Key Takeaways
- EV manufacturers prioritize acceleration over top speed due to the design of electric motors and gearing setup.
- Limiting top speed in EVs can improve range by conserving energy, addressing range anxiety for potential customers.
- Weight, drag, safety considerations, and changing regulations may limit the top speed of future EVs for most drivers.
More and more car manufacturers are opting to produce cars powered by batteries and electric motors rather than conventional gas-powered cars. Some manufacturers are even reviving current and previous models in electric form, with the likes of the new Porsche Macan, the Lexus LFA, and more recently, the new Dodge Charger.
While electric power is vital for the future of the automotive industry, there does seem to be one problem. Most electric vehicles have a top speed limited to under 140 mph, and some even as low as 100 mph. While these speeds are not for the faint-hearted, they are significantly less than their ICE counterparts.
EV Gearing Setup Favors Acceleration Over Top Speed
One of the main reasons for the limited top speed in electric vehicles is the gearing. While electric motors can provide maximum torque at zero rpm, this isn’t good for higher speeds. Car manufacturers are prioritizing the low-end grunt that electric motors can provide, simply because most EVs aren’t likely to be driven at speeds of over 70 mph, legally.
Unlike an internal combustion engine car that can comfortably cruise on the highway at 50, 60, or 70 mph thanks to the higher gears, an EV would have to rev at a higher rate just to remain at a constant speed thanks to that one-speed gearbox. Imagine driving your car with only the first gear. It would be great at low speeds, but at higher speeds you’d have to have the gas pedal pinned to the floor.
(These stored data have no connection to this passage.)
{"compound": "reaction [Zn(NH3)3(H2O)3]²⁺ + NH3 ⇌ [Zn(NH3)4]²⁺ + 3 H2O in aqueous solution", "method": "r2SCAN-D4/SMD//B3LYP-D4 with 12 explicit outer waters", "remark": "the same calculation in ωB97M-V/SMD missed its lab check; the method's mean absolute error on like measurements is 1.9 log units", "log K for binding at 25 °C": 1.4}
{"compound": "the aqueous cleavage of the Si-O bond of Si(OH)2-O in the ring Si(OH)2O(Si(OH)2O)2 (a cluster model of strained SiO2) by H3PO4", "system": "3 further explicit waters, etchant at 1 mol/L, associative path", "method": "B3LYP-D4/C-PCM", "remark": "this method missed its lab check", "Gibbs free energy increase at 25 °C between the two points that define the ωB97M-V barrier [kJ/mol]": 55.3}
{"compound": "nickel monosilicide", "space_group": "Pnma, no. 62", "system": "MnP-type, b < a < c, uniaxial tension along [011], all other stress components relaxed", "method": "r²SCAN", "remark": "this method missed its lab check; the structure may change to another form before the highest stress; the functionals may not fail in the same way; not well converged with the k-mesh, so an early peak may not be real", "theoretical strength as a fraction of the modulus of elasticity E": 0.069}
{"compound": "gas-phase dissociative ionization e⁻ + Zr(MeCp)2Me(OMe) → Zr(MeCp)2Me + OCH3⁺ (rearranged) + 2 e⁻", "method": "ωB97M-V//ωB97X-D3(BJ)", "remark": "not checked against measurements", "0 K thermochemical threshold energy [eV]": 11.50}
{"compound": "bare W(110) slab", "system": "reaction HfCp(OMe)3 → C8H13HfO3* + H* (by C-H scission; HfCp(OMe)3 = (cyclopentadienyl)trimethoxohafnium) at a full inhibitor layer of acetylacetone (enol) (bound by Hacac → C5H7O2* + ½ H2; 2.7 per nm²), 1.48 nm² surface unit cell", "method": "rev-vdW-DF2//r2SCAN+rVV10", "remark": "not checked against measurements", "transition-state energy relative to the separated reactants [eV]": 0.96, "reaction barrier from the adsorbed state [eV]": 1.51, "ΔETS = ETS(with inhibitor) − ETS(without inhibitor), best site on each surface [eV]": 3.63, "E(adsorbed products) − E(separated reactants) [eV]": 0.35}
{"compound": "Al substituting for Sc at the metastable form of the coincidence interface of Al3Sc(111) with N-terminated wurtzite AlN(000-1)", "system": "substituting on the most compressed Sc site, one antisite atom per 1.16 nm², matched at 4:13 surface cells, rotated by 13.9°, AlN strained by 3.2% and 3.2%", "method": "r²SCAN", "remark": "not checked against measurements; an idealized interface, with no sites tried inside the AlN; the clean interface may be only metastable", "solute binding energy relative to a substitutional site in bulk Al3Sc, negative if bound [eV]": -0.23}
{"compound": "(0001)-oriented crystalline SiO2 (α-quartz) with 9.7 geminal surface hydroxyls per nm²", "system": "B atom (bonded to 3 Cl, and to O of the surface) of intact adsorbed BCl3, θ = 0.70 nm⁻²", "method": "PBEsol ΔSCF on r2SCAN+rVV10 geometries", "remark": "its lab check passed, but had no case like this", "B 1s core ionization energy (relative to the vacuum level of the surface with no adsorbate, calibrated using one experimental peak) [eV]": 198.80}
{"compound": "reaction NiCp2(g) + Si2H6(g) → NiSi2(s) + 2 CpH(g) + 2 H2(g)", "method": "rev-vdW-DF2", "remark": "this method missed its lab check, putting depositions too far uphill", "ΔE_rxn (electronic) [eV]": -2.46, "reaction free energy at 200 °C with each gas at 1 bar [eV]": -3.44, "reaction free energy at 300 °C with each gas at 1 bar [eV]": -3.65, "reaction free energy at 400 °C with each gas at 1 bar [eV]": -3.85}
{"compound": "Ru_4 on clean RuO2(110)", "system": "lowest-energy 2D structure, lying flat", "method": "PBEsol", "remark": "the slab's magnetism may be an artefact", "r_min(Ru-Ru) within the cluster [Å]": 2.22, "nearest-neighbour distance to surface O [Å]": 1.95, "total Bader charge of the cluster [e]": 1.63, "net spin magnetisation of the cluster by Hirshfeld partitioning [μ_B]": 1.7, "E_adh, frozen free-cluster reference (positive = bound) [eV]": 9.63}
{"compound": "RhF3 adsorbed on the Al/Rh-terminated RhAl(110) surface", "method": "rev-vdW-DF2", "remark": "this method missed its lab check; some starts fell apart, so it may be short-lived", "adsorption energy (negative values indicate binding) [eV]": -5.00, "formation energy (reference species: Rh(s), HF(g), H2(g)) [eV]": -0.17}
{"compound": "β-Ga2O3 (C2/m) with Nb on 2.5% of the Ga sites (9.5×10²⁰ cm⁻³)", "system": "periodic array of neutral dopants, site beside 6 O, at the undoped r2SCAN lattice, site symmetry m, no spin-orbit coupling", "method": "LAK on r2SCAN geometries", "remark": "not checked against measurements; dopant states pin the Fermi level, so the carrier count is an estimate", "calculated mean energy of the majority-spin Nb d level in the gap (above the valence band edge) [eV]": 3.07, "calculated bottom of the majority-spin Nb d level in the gap (above the valence band edge) [eV]": 3.06, "calculated top of the majority-spin Nb d level in the gap (above the valence band edge) [eV]": 3.07, "filling of the majority-spin Nb d level in the gap [%]": 100, "share on Nb of the majority-spin Nb d level in the gap [%]": 80}
{"compound": "HfCl4 adsorbed on GaN(0001) with 3/4 ML Cl (three Cl per four top Ga atoms)", "system": "0.95 intact molecules per nm²", "method": "HSE06-D3//r2SCAN+rVV10", "remark": "not checked against measurements; the slab has an unscreened polarization field; a bond of the surface opens", "E_ads (negative for stable adsorption) [eV]": -0.73}
{"compound": "amorphous Ga-Zn oxide (Ga:Zn = 1:2)", "system": "Ga atom (neighbours O at 1.79, 1.84 and 1.86 Å; H at 1.65 Å; nearest metal Zn at 2.98 Å; 1.65 Å from the defect) at an O vacancy holding one H (charge +1; as H on metal; the missing O was bonded to 2 Ga and 1 Zn; nearest metals Ga at 1.8 Å, Zn at 1.9 Å, Zn at 2.5 Å, Ga at 3.2 Å and Zn at 3.6 Å)", "method": "r2SCAN ΔSCF", "remark": "not checked against measurements; a learned potential made the glass; includes a lasting rearrangement of the glass; without the cell's charged background, about 0.2 eV higher per unit of positive charge", "Ga 2p binding energy relative to the average for gallium in the defect-free film [eV]": -0.07}
{"compound": "the gas-phase dissociation SiF(NH2)3 → Si(NH2)3 + F", "method": "B2GP-PLYP-D3(BJ)//ωB97X-D3(BJ)", "remark": "not checked against measurements", "0 K bond dissociation energy [eV]": 6.99}
{"compound": "2H-WS2", "space_group": "P63/mmc", "system": "Ce on W's site", "method": "HSE06", "remark": "not converged with the cell's size; less sure for a partly filled d or f shell; a lower state may be missing; not checked against measurements", "(0/-1) charge transition level above the VBM [eV]": 0.20, "(0/-1) charge transition level below the CBM [eV]": 1.39}
{"compound": "a rearranged form of bare β-Ga2O3(010), after adsorbing 14.6 H per nm²", "system": "1.37 nm² cell", "method": "r2SCAN+rVV10", "remark": "a rebuilt layer, which a real surface needn't reach", "surface-modification-induced change in vacuum level relative to the electrostatic potential at the slab center [eV]": -1.91}
{"compound": "Si–Br bond rupture in liquid water by H2O attack on SiH(SiH3)2–Br (a model cluster for halogen-etched Si)", "system": "pure water, 3 explicit water molecules added, via the associative pathway", "method": "ωB97M-V/SMD//B3LYP-D4", "remark": "this method missed its lab check", "Gibbs free energy of the reactant complex relative to the separated reactants at 25 °C [kJ/mol]": 18.0, "free energy of the adduct intermediate relative to the isolated reactants at 25 °C [kJ/mol]": 9.0, "Gibbs free energy of TS2 (Si–Br bond cleavage with H transfer) relative to the separated reactants at 25 °C [kJ/mol]": 9.3, "ΔG(separated reactants → product complex) at 25 °C [kJ/mol]": -4.8}
{"compound": "H2S on the hydroxylated (001) facet of monoclinic-phase HfO2 bearing 7.6 bridging OH nm⁻²", "system": "0.95 intact molecules per nm²", "method": "RPA+rSE@PBEsol//r2SCAN+rVV10", "remark": "not checked against measurements", "E_ads (negative for stable adsorption) [eV]": -0.67}
{"compound": "otherwise H-passivated Si(001)-2×1 surface", "system": "reaction SiCl4(g) → SiCl3* + Cl* (dissociative adsorption) at the two atoms of one dimer (bare Si and bare Si), surface cell area 2.36 nm²", "method": "r2SCAN+rVV10", "length of the newly formed Si-Si bond in the product [Å]": 2.34, "product-state bond length of the newly formed Cl–Si bond [Å]": 2.08}
{"compound": "GaF2 + SiH3F abstraction channel of the gas-phase GaF3 + SiH3 reaction", "method": "ωB97X-D3(BJ)", "Ga Hirshfeld charge (first product) [e]": 0.60, "length of the new silicon–fluorine bond in the second reaction product [Å]": 1.61, "Mayer bond order between the newly bonded Si and F atoms in the second product": 1.06, "Hirshfeld charge of the silicon atom in the second product [e]": 0.43}
{"compound": "gas-phase dissociative electron attachment e⁻ + Hf(OMe)3(SMe) → Hf(OMe)2(SMe) + OCH3⁻", "method": "ωB97M-V//ωB97X-D3(BJ)", "remark": "not checked against measurements", "0 K thermochemical threshold energy [eV]": 3.73}
{"compound": "aqueous cleavage of the Si-As bond of SiH2(OH)-AsH2 (a cluster model of arsenic-doped silicon) by water", "system": "direct reaction in pure water with 3 more waters included explicitly, no intermediate adduct", "method": "DLPNO-CCSD(T)/CBS//B3LYP-D4 plus ωB97M-V/SMD solvation", "remark": "this method missed its lab check; the change with temperature is unreliable", "decadic logarithm of the Eyring–Polanyi rate per bond in s⁻¹ at 80 °C in neat water": -0.8, "decadic logarithm of the Eyring–Polanyi rate per bond in s⁻¹ at 160 °C in neat water": 0.5}
{"compound": "Na2Ca2Ta3O10", "space_group": "I4/mmm", "system": "r2SCAN structure", "method": "HSE06", "resistivity–mean free path product for transport along a, constant-λ approximation [×10⁻¹⁶ Ω m²]": 33.4, "ρ₀λ product along c (constant mean free path approximation) [×10⁻¹⁶ Ω m²]": 1.63e+06, "product of bulk resistivity and electron mean free path ρ0λ (constant λ, conductivity averaged over directions) [×10⁻¹⁶ Ω m²]": 50.1}
{"compound": "V_O–F complex near the a-HfO2/a-InGaZn4O7 interface", "system": "2.7 Å into the a-InGaZn4O7 from interface 1", "method": "r²SCAN", "remark": "one site in one model; includes a wider rearrangement of the stack; a lower structure may be missing; not checked against measurements", "Eb(F) referenced to F interstitial 6.1 Å inside a-InGaZn4O7, bound > 0, EF = EV of a-InGaZn4O7 [eV]": 1.08, "binding energy (positive if bound) relative to interstitial F 6.1 Å into the amorphous InGaZn4O7, Fermi level at mid-gap of amorphous InGaZn4O7 [eV]": 1.08, "fluorine binding energy with respect to interstitial F 6.1 Å into amorphous InGaZn4O7 (positive = bound), Fermi level at the conduction-band minimum of amorphous InGaZn4O7 [eV]": 1.08}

The final drive ratio is the ratio between the transmission and the differential, or wheels, of your car. For internal combustion engine cars, the final drive ratio will be 3:1 or 4:1 in most cases. This means that the driveshaft will revolve three or four times faster than each wheel revolution. If you were to adjust the final drive ratio, you could improve acceleration, but that would sacrifice top speed. This would also mean that you’ll be changing gears quicker as you reach that top speed. Ultimately, the main aim of the final drive ratio is to maximize the power band for each gear to achieve the appropriate amount of torque.
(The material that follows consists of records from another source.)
First-principles data

zinc-blende SiGe (F-43m), B on Ge's site next to Sb on Si's site, an ordered alloy
functional: r2SCAN meta-GGA
E_rel (lowest found at r = 4.6 Å, q = 0, zero at the nearest pair): 0.21 eV

zinc blende GaAs (F-43m), beryllium–copper complex (BeGa–CuGa)
functional: r2SCAN meta-GGA
E_rel (lowest found at r = 5.67 Å, q = -3, zero at the nearest pair): -0.18 eV

α-Al2O3 (R-3c), fluorine–zirconium complex (FO–ZrAl)
functional: r2SCAN meta-GGA
E_rel (lowest found at r = 3.22 Å, q = +2, zero at the nearest pair): -0.09 eV
E_rel (lowest found at r = 3.43 Å, q = +2, zero at the nearest pair): -0.09 eV
E_rel (lowest found at r = 3.56 Å, q = +2, zero at the nearest pair): -0.13 eV
E_rel (lowest found at r = 3.86 Å, q = +2, zero at the nearest pair): -0.15 eV
E_rel (lowest found at r = 4.16 Å, q = +2, zero at the nearest pair): -0.20 eV
E_rel (lowest found at r = 4.33 Å, q = +2, zero at the nearest pair): -0.17 eV

4H-SiC (P63mc), boron–oxygen complex (BC–OC)
functional: r2SCAN meta-GGA
E_rel (lowest found at r = 4.35 Å, q = +1, zero at the nearest pair): 0.39 eV
E_rel (lowest found at r = 4.36 Å, q = +1, zero at the nearest pair): 0.39 eV

fluorite CaF2, oxygen–vacancy complex (OF–VF)
functional: r2SCAN meta-GGA
E_rel (lowest found at r = 3.85 Å, q = 0, zero at the nearest pair): 0.18 eV
E_rel (lowest found at r = 4.71 Å, q = 0, zero at the nearest pair): 0.17 eV

wurtzite ZnO, indium–vacancy complex (InZn–VO)
functional: r2SCAN meta-GGA
E_rel (lowest found at r = 3.23 Å, q = +3, zero at the nearest pair): -0.41 eV
E_rel (lowest found at r = 3.79 Å, q = +3, zero at the nearest pair): -0.57 eV
E_rel (lowest found at r = 4.57 Å, q = +3, zero at the nearest pair): -0.57 eV

wurtzite GaN (P63mc), In on Ga's site next to O on N's site
functional: r2SCAN meta-GGA
E_rel (lowest found at r = 3.23 Å, q = +1, zero at the nearest pair): 0.18 eV
E_rel (lowest found at r = 3.73 Å, q = +1, zero at the nearest pair): 0.16 eV
E_rel (lowest found at r = 3.74 Å, q = +1, zero at the nearest pair): 0.15 eV
E_rel (lowest found at r = 4.54 Å, q = +1, zero at the nearest pair): 0.13 eV

zinc blende InP, sulfur–vacancy complex (SP–VIn)
functional: r2SCAN meta-GGA
remark: S_P–v_In can rearrange into a lower defect
E_rel (lowest found at r = 4.9 Å, q = -2, zero at the nearest pair): 0.61 eV

β-Ga2O3 (C2/m), Ge on Ga's site next to In on Ga's site
functional: r2SCAN meta-GGA
E_rel (lowest found at r = 4.47 Å, q = +1, zero at the nearest pair): 0.01 eV

2H-MoS2 (P63/mmc), P on S's site next to a vacancy of S
functional: r2SCAN meta-GGA
E_rel (lowest found at r = 4.44 Å, q = -1, zero at the nearest pair): -0.06 eV
E_rel (lowest found at r = 4.77 Å, q = -1, zero at the nearest pair): 0.03 eV

rutile TiO2, fluorine–vacancy complex (FO–VTi)
functional: r2SCAN meta-GGA
remark: sensitive to the host's soft mode; F_O–v_Ti can rearrange into a lower defect
E_rel (lowest found at r = 3.49 Å, q = -3, zero at the nearest pair): 0.57 eV
E_rel (lowest found at r = 3.56 Å, q = -3, zero at the nearest pair): 0.49 eV
E_rel (lowest found at r = 4.08 Å, q = -3, zero at the nearest pair): 0.47 eV
E_rel (lowest found at r = 4.52 Å, q = -3, zero at the nearest pair): 0.47 eV
E_rel (lowest found at r = 4.57 Å, q = -3, zero at the nearest pair): 0.48 eV

argutite (GeO2), aluminum–silicon complex (AlGe–SiGe)
functional: r2SCAN meta-GGA
E_rel (lowest found at r = 4.41 Å, q = -1, zero at the nearest pair): -0.01 eV

InGaZnO4 (P2/m), aluminum–lithium complex (AlZn–LiZn), ordered alloy
functional: r2SCAN meta-GGA
E_rel (lowest found at r = 4.61 Å, q = 0, zero at the nearest pair): 0.15 eV
E_rel (lowest found at r = 4.68 Å, q = 0, zero at the nearest pair): 0.12 eV

diamond cubic Si, gallium–gallium complex (GaSi–GaSi)
functional: r2SCAN meta-GGA
E_rel (lowest found at r = 3.85 Å, q = -2, zero at the nearest pair): -0.25 eV
E_rel (lowest found at r = 4.52 Å, q = -2, zero at the nearest pair): -0.34 eV
E_rel (lowest found at r = 5.45 Å, q = -2, zero at the nearest pair): -0.37 eV

hexagonal La2O3 (P-3m1), Hf on La's site next to Sr on La's site
functional: r2SCAN meta-GGA
E_rel (lowest found at r = 5.45 Å, q = 0, zero at the nearest pair): 0.09 eV
E_rel (lowest found at r = 5.51 Å, q = 0, zero at the nearest pair): 0.06 eV

rock salt MgO, sodium–sodium complex (NaMg–NaMg)
functional: r2SCAN meta-GGA
E_rel (lowest found at r = 4.21 Å, q = -2, zero at the nearest pair): 0.13 eV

For electric cars, the final drive ratio is typically 8:1 or even as high as 11:1 for cars like the BMW i4 xDrive40. This means that for every 11 rotations of the motor, the wheels will rotate once. The final drive ratio of electric cars means that while top speed is sacrificed, acceleration is the focus, and this makes it easier to excite the public and potential customers.
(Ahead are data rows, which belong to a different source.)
Within RPBE, the (111) surface of Pu2BeSi3 (Fmmm) is found to have an adsorption energy of H by RPBE of -0.44 eV.

Within r2SCAN, a (01-12)-oriented surface of magnesium molybdenum oxide (Mg3MoO6) (R-3) is found to have a surface energy of 1.10 J/m2.

intermetallic Co3Ga2 (P4/mmm) was studied in r2SCAN, where its volume equals 11.6 Å³/atom.

NaGaGe2O6 (C2/c) was studied in r2SCAN+rVV10, where its calculated band gap equals 3.65 eV.

intermetallic Fe5Zn3(221) surface (Cmmm) was studied in r2SCAN, where its surface energy equals 1.87 J/m2.

Within r2SCAN+rVV10, Ba3P2 (I-42d) is found to have a volume of 35.0 Å³/atom.

ordered Mg0.25Hg0.75S(102) surface (I-42m) was studied in r2SCAN, where its adsorption energy of whole H2 in r2SCAN equals -0.13 eV.

Within r2SCAN, tetragonal zircon bismuth vanadium tetraoxide (I41/amd) is found to have a shear modulus of 38 GPa and a Young's modulus of 103 GPa.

Some manufacturers, however, have explored faster territories. Tesla, Porsche, and Lexus have dug deep into their engineering prowess and found that adding a two-speed gearbox can significantly help increase an electric vehicle’s top speed. One gearbox can concentrate on acceleration, while the second gearbox can help to maintain power as the speed climbs towards the top end. This second gearbox will, of course, improve efficiency too. This solution does come with a lot of financial burden, as electric vehicles are already rather expensive to develop and adding a two-speed gearbox would mostly be reserved for more sporty and premium models.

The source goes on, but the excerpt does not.